Rand Paul's campaign fires back after Alison Lundergan Grimes weighs in on ballot issue

After getting walloped by incoming U.S. Senate Majority Leader Mitch McConnell in November, Democratic Secretary of State Alison Lundergan Grimes appears to be wading into a fight against Kentucky's other Republican senator.

Grimes told WHAS-TV in Louisville this week that if U.S. Sen. Rand Paul attempted to put his name on the 2016 ballot twice — once for re-election to his Senate seat and at the top of the ticket for the presidential nomination — she would take him to court.

"We'll look to the court for any guidance that is needed," Grimes said. "And at the end of the day, we're not going to be bullied."

Paul's aides said they have had no contact with Grimes on the matter of Paul running for two offices at the same time.
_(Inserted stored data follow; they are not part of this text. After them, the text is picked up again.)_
Relaxed structures: Zn5S2SeTe2

Films of Zn5S2SeTe2 with (11-20) faces were cut to different thicknesses. Each has the bulk's composition, and bare surfaces. Indices refer to the conventional cell of the ordered crystal (R3m). The in-plane lattice was held at the bulk's, and all atoms relaxed.

Zn5S2SeTe2 (R3m), relaxed in HSE06:
{"group": "R3m", "cell": {"a": 4.084, "c": 50.055}, "sites": [["S", "3a", 0, 0, 0.5155], ["S", "3a", 0, 0, 0.7883], ["Se", "3a", 0, 0, 0.9113], ["Te", "3a", 0, 0, 0.0539], ["Te", "3a", 0, 0, 0.3137], ["Zn", "3a", 0, 0, 0.0013], ["Zn", "3a", 0, 0, 0.2606], ["Zn", "3a", 0, 0, 0.4685], ["Zn", "3a", 0, 0, 0.7416], ["Zn", "3a", 0, 0, 0.8619]]}

The (11-20) surface of Zn5S2SeTe2 (R3m), 4.0 Å film, relaxed in HSE06:
20
Lattice="16.8506 -0.0017 0 -0.9891 7.0042 0 0 0 15.016" pbc="T T F"
Te 1.997 3.627 6.043
Te 15.048 5.647 6.107
Se 12.017 2.841 6.363
S 5.574 1.907 6.603
S 9.044 0.322 6.65
Zn -0.387 3.693 7.066
Zn 9.818 2.387 7.183
Zn 12.778 4.973 7.159
Zn 6.882 0.2 7.318
Zn 3.396 1.827 7.271
Zn 6.388 3.702 7.698
Zn 2.901 5.329 7.745
Zn 9.323 5.889 7.833
Zn 13.273 1.471 7.857
Zn 0.107 0.191 7.95
S 8.549 3.824 8.366
S 5.08 5.409 8.413
Se 11.522 6.344 8.653
Te 15.543 2.145 8.909
Te 2.492 0.125 8.973

The (11-20) surface of Zn5S2SeTe2 (R3m), 4.0 Å film, relaxed in PBEsol:
20
Lattice="16.6468 0 0 -0.9764 6.9143 0 0 0 15.016" pbc="T T F"
Te 1.974 3.581 6.046
Te 14.864 5.572 6.107
Se 11.866 2.816 6.353
S 8.935 0.315 6.63
S 5.511 1.878 6.59
Zn -0.377 3.647 7.086
Zn 9.697 2.356 7.196
Zn 12.619 4.923 7.172
Zn 6.801 0.187 7.319
Zn 3.359 1.806 7.28
Zn 6.312 3.644 7.697
Zn 2.87 5.263 7.736
Zn 13.107 1.465 7.844
Zn 9.209 5.813 7.82
Zn 0.111 0.19 7.93
S 8.447 3.772 8.386
S 5.022 5.335 8.426
Se 11.378 6.273 8.663
Te 15.352 2.115 8.909
Te 2.462 0.124 8.97

The (11-20) surface of Zn5S2SeTe2 (R3m), 4.0 Å film, relaxed in r2SCAN:
20
Lattice="16.751 -0.0028 0 -0.9837 6.9658 0 0 0 15.016" pbc="T T F"
Te 1.985 3.603 6.044
Te 14.957 5.63 6.108
Se 11.943 2.832 6.369
S 5.542 1.882 6.609
S 8.99 0.315 6.654
Zn -0.385 3.687 7.071
Zn 9.762 2.367 7.19
Zn 12.703 4.953 7.162
Zn 6.843 0.187 7.324
Zn 3.375 1.816 7.279
Zn 6.352 3.67 7.692
Zn 2.883 5.299 7.737
Zn 9.27 5.849 7.826
Zn 0.106 0.204 7.945
Zn 13.195 1.47 7.854
S 8.499 3.798 8.362
S 5.05 5.365 8.407
Se 11.452 6.314 8.647
Te 15.449 2.147 8.908
Te 2.477 0.12 8.972

The (11-20) surface of Zn5S2SeTe2 (R3m), 6.0 Å film, relaxed in HSE06:
30
Lattice="16.8506 -0.0017 0 -0.9891 7.0042 0 0 0 17.032" pbc="T T F"
Te 2.208 4.027 6.111
Te 15.008 5.813 6.138
Se 12.019 2.709 6.371
S 5.753 2.026 6.545
S 9.112 0.087 6.583
Zn -0.292 3.83 6.717
Zn 3.503 1.937 6.824
Zn 12.694 4.939 6.889
Zn 6.892 0.124 7.025
Zn 9.763 2.24 6.981
Te 2.456 0.276 8.516
Zn 12.894 1.84 8.516
Te 15.566 2.216 8.516
Zn 6.299 3.216 8.516
S 8.647 3.619 8.516
Zn 2.861 5.033 8.516
S 5.212 5.445 8.516
Zn 8.985 6.04 8.516
Se 11.49 6.329 8.516
Zn 15.639 6.807 8.516
Zn 6.892 0.124 10.007
Zn 9.763 2.24 10.051
Zn 12.694 4.939 10.143
Zn 3.503 1.937 10.208
Zn -0.292 3.83 10.315
S 9.112 0.087 10.449
S 5.753 2.026 10.486
Se 12.019 2.709 10.661
Te 2.208 4.027 10.921
Te 15.008 5.813 10.894

The (11-20) surface of Zn5S2SeTe2 (R3m), 6.0 Å film, relaxed in PBEsol:
30
Lattice="16.6468 0 0 -0.9764 6.9143 0 0 0 17.032" pbc="T T F"
Te 2.181 3.987 6.129
Te 14.825 5.738 6.155
Se 11.879 2.663 6.377
S 9.002 0.083 6.593
S 5.687 2.019 6.554
Zn -0.285 3.783 6.769
Zn 3.463 1.929 6.882
Zn 12.548 4.863 6.941
Zn 9.653 2.207 7.035
Zn 6.81 0.144 7.079
Te 2.421 0.252 8.516
Zn 12.73 1.833 8.516
Te 15.373 2.159 8.516
Zn 6.214 3.177 8.516
S 8.533 3.593 8.516
Zn 2.826 4.942 8.516
S 5.144 5.363 8.516
Zn 8.87 5.974 8.516
Se 11.342 6.262 8.516
Zn 15.457 6.685 8.516
Zn 6.81 0.144 9.953
Zn 9.653 2.207 9.997
Zn 12.548 4.863 10.091
Zn 3.463 1.929 10.15
Zn -0.285 3.783 10.263
S 9.002 0.083 10.439
S 5.687 2.019 10.478
Se 11.879 2.663 10.655
Te 2.181 3.987 10.903
Te 14.825 5.738 10.877

The (11-20) surface of Zn5S2SeTe2 (R3m), 6.0 Å film, relaxed in r2SCAN:
30
Lattice="16.751 -0.0028 0 -0.9837 6.9658 0 0 0 17.032" pbc="T T F"
Te 2.195 4.003 6.116
Te 14.917 5.779 6.145
Se 11.944 2.695 6.38
S 9.057 0.085 6.593
S 5.722 2.017 6.554
Zn -0.289 3.813 6.742
Zn 3.488 1.936 6.853
Zn 12.622 4.906 6.918
Zn 9.708 2.22 7.012
Zn 6.853 0.131 7.057
Te 2.443 0.268 8.516
Zn 12.813 1.836 8.516
Te 15.472 2.194 8.516
Zn 6.259 3.199 8.516
S 8.591 3.608 8.516
Zn 2.841 4.992 8.516
S 5.178 5.406 8.516
Zn 8.931 6.008 8.516
Se 11.417 6.3 8.516
Zn 15.551 6.758 8.516
Zn 6.853 0.131 9.975
Zn 9.708 2.22 10.02
Zn 12.622 4.906 10.114
Zn 3.488 1.936 10.179
Zn -0.289 3.813 10.29
S 9.057 0.085 10.439
S 5.722 2.017 10.478
Se 11.944 2.695 10.652
Te 2.195 4.003 10.916
Te 14.917 5.779 10.887

The (11-20) surface of Zn5S2SeTe2 (R3m), 8.1 Å film, relaxed in HSE06:
40
Lattice="16.8506 -0.0017 0 -0.9891 7.0042 0 0 0 19.048" pbc="T T F"
Te 2.212 3.977 5.952
Te 15.01 5.763 6.02
Se 11.98 2.766 6.349
S 5.78 2.025 6.582
S 9.109 0.151 6.66
Zn -0.264 3.835 6.705
Zn 3.529 1.976 6.873
Zn 12.737 4.947 6.971
Zn 9.779 2.284 7.132
Zn 6.914 0.158 7.208
Zn 2.885 5.059 8.27
Zn 15.771 6.87 8.271
Zn 12.943 1.799 8.369
Te 2.535 0.295 8.543
Te 15.584 2.202 8.472
Zn 6.298 3.273 8.463
Zn 9.039 6.039 8.464
S 8.639 3.656 8.6
S 5.208 5.448 8.592
Se 11.519 6.334 8.565
S 9.134 0.154 10.448
S 5.703 1.946 10.456
Se 12.013 2.832 10.483
Te 2.04 3.797 10.505
Zn 9.534 2.537 10.584
Te 15.089 5.704 10.576
Zn 5.804 6.776 10.585
Zn 12.449 5.301 10.678
Zn 3.379 1.557 10.778
Zn 16.265 3.367 10.777
Zn 6.419 3.66 11.84
Zn 9.285 5.786 11.916
Zn 13.232 1.444 12.077
Zn 3.035 5.478 12.175
Zn 0.231 0.333 12.343
S 8.614 3.654 12.388
S 5.285 5.527 12.466
Se 11.485 6.268 12.699
Te 15.504 2.261 13.028
Te 2.707 0.475 13.096

The (11-20) surface of Zn5S2SeTe2 (R3m), 8.1 Å film, relaxed in PBEsol:
40
Lattice="16.6468 0 0 -0.9764 6.9143 0 0 0 19.048" pbc="T T F"
Te 2.186 3.934 5.974
Te 14.825 5.692 6.046
Se 11.837 2.723 6.37
S 5.715 2.014 6.609
S 8.999 0.146 6.689
Zn -0.253 3.797 6.764
Zn 3.489 1.975 6.942
Zn 12.593 4.873 7.026
Zn 9.671 2.248 7.193
Zn 6.831 0.173 7.27
Zn 2.847 4.976 8.278
Zn 15.585 6.76 8.284
Zn 12.784 1.79 8.388
Te 15.396 2.161 8.489
Zn 6.214 3.226 8.494
Zn 8.925 5.97 8.491
Te 2.502 0.281 8.565
S 8.528 3.621 8.615
S 5.139 5.37 8.606
Se 11.375 6.263 8.579
S 9.016 0.164 10.433
S 5.627 1.912 10.442
Se 11.864 2.806 10.469
Te 2.014 3.738 10.483
Zn 9.413 2.513 10.557
Te 14.908 5.618 10.559
Zn 5.726 6.683 10.554
Zn 12.295 5.248 10.66
Zn 3.335 1.519 10.77
Zn 16.073 3.303 10.764
Zn 6.343 3.63 11.778
Zn 9.183 5.705 11.855
Zn 13.081 1.415 12.022
Zn 3.001 5.432 12.106
Zn 0.236 0.34 12.284
S 8.511 3.603 12.359
S 5.227 5.471 12.439
Se 11.349 6.18 12.678
Te 15.313 2.235 13.001
Te 2.674 0.477 13.074

The (11-20) surface of Zn5S2SeTe2 (R3m), 8.1 Å film, relaxed in r2SCAN:
40
Lattice="16.751 -0.0028 0 -0.9837 6.9658 0 0 0 19.048" pbc="T T F"
Te 2.201 3.956 5.962
Te 14.917 5.734 6.032
Se 11.905 2.751 6.367
S 5.75 2.016 6.6
S 9.053 0.147 6.68
Zn -0.259 3.823 6.729
Zn 3.514 1.979 6.903
Zn 12.666 4.915 6.998
Zn 6.873 0.163 7.242
Zn 9.725 2.263 7.163
Zn 2.865 5.019 8.277
Zn 15.679 6.824 8.279
Zn 12.863 1.796 8.381
Te 2.522 0.288 8.544
Te 15.491 2.186 8.474
Zn 6.258 3.251 8.48
Zn 8.984 6.006 8.478
S 8.585 3.639 8.604
S 5.175 5.411 8.596
Se 11.447 6.304 8.568
S 9.077 0.156 10.444
S 5.666 1.928 10.452
Se 11.939 2.821 10.48
Te 2.03 3.771 10.504
Zn 9.475 2.523 10.57
Te 14.999 5.669 10.574
Zn 5.767 6.734 10.568
Zn 12.371 5.279 10.667
Zn 3.357 1.536 10.77
Zn 16.17 3.341 10.769
Zn 6.382 3.646 11.806
Zn 9.233 5.746 11.885
Zn 13.158 1.432 12.05
Zn 3.022 5.462 12.145
Zn 0.233 0.34 12.319
S 8.561 3.63 12.367
S 5.258 5.499 12.448
Se 11.413 6.234 12.681
Te 15.409 2.251 13.016
Te 2.692 0.473 13.086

Doug Stafford, Paul's top adviser, told the Herald-Leader on Thursday that it was "good to see her still fighting after such a huge loss."

"Maybe since she is talking again she can finally say whether or not she voted for President Obama," Stafford said.

Bradford Queen, a spokesman for Grimes, said Thursday that Grimes would "follow the law, which is clear that no candidate's name may appear on the ballot twice."

"As she has during her three years as secretary of state, she will administer the law and seek opinions from the courts when necessary," he said.

Grimes, who was unclear about her political plans during her interview with the Louisville station, was defeated by more than 15 points in last month's election.

By weighing in on the matter, Grimes might well have elevated herself to become the public face of opposition to Paul's efforts, which polling shows has divided Republicans.

Damon Thayer, the Republican majority floor leader in the state Senate, said Thursday that Grimes had "unnecessarily politicized" the issue and done so in a way that might rally Republicans around Paul.

"I think she's escalated the interest Republicans may have in the issue because she's clearly universally disliked in our party," Thayer said.

Thayer, who this year sponsored unsuccessful legislation that would have allowed Paul to run for both offices in 2016, said Grimes' comments "helped the cause."

"To me it sounded like she's still in campaign mode, and somebody ought to remind her that she lost the election and she's still secretary of state," he said.

Mike Ward, a former congressman from Louisville and a Grimes ally during the campaign, said Grimes simply was doing the job she was elected to do.

From a political standpoint, Ward said, "it's a good opportunity for her to be seen doing her job."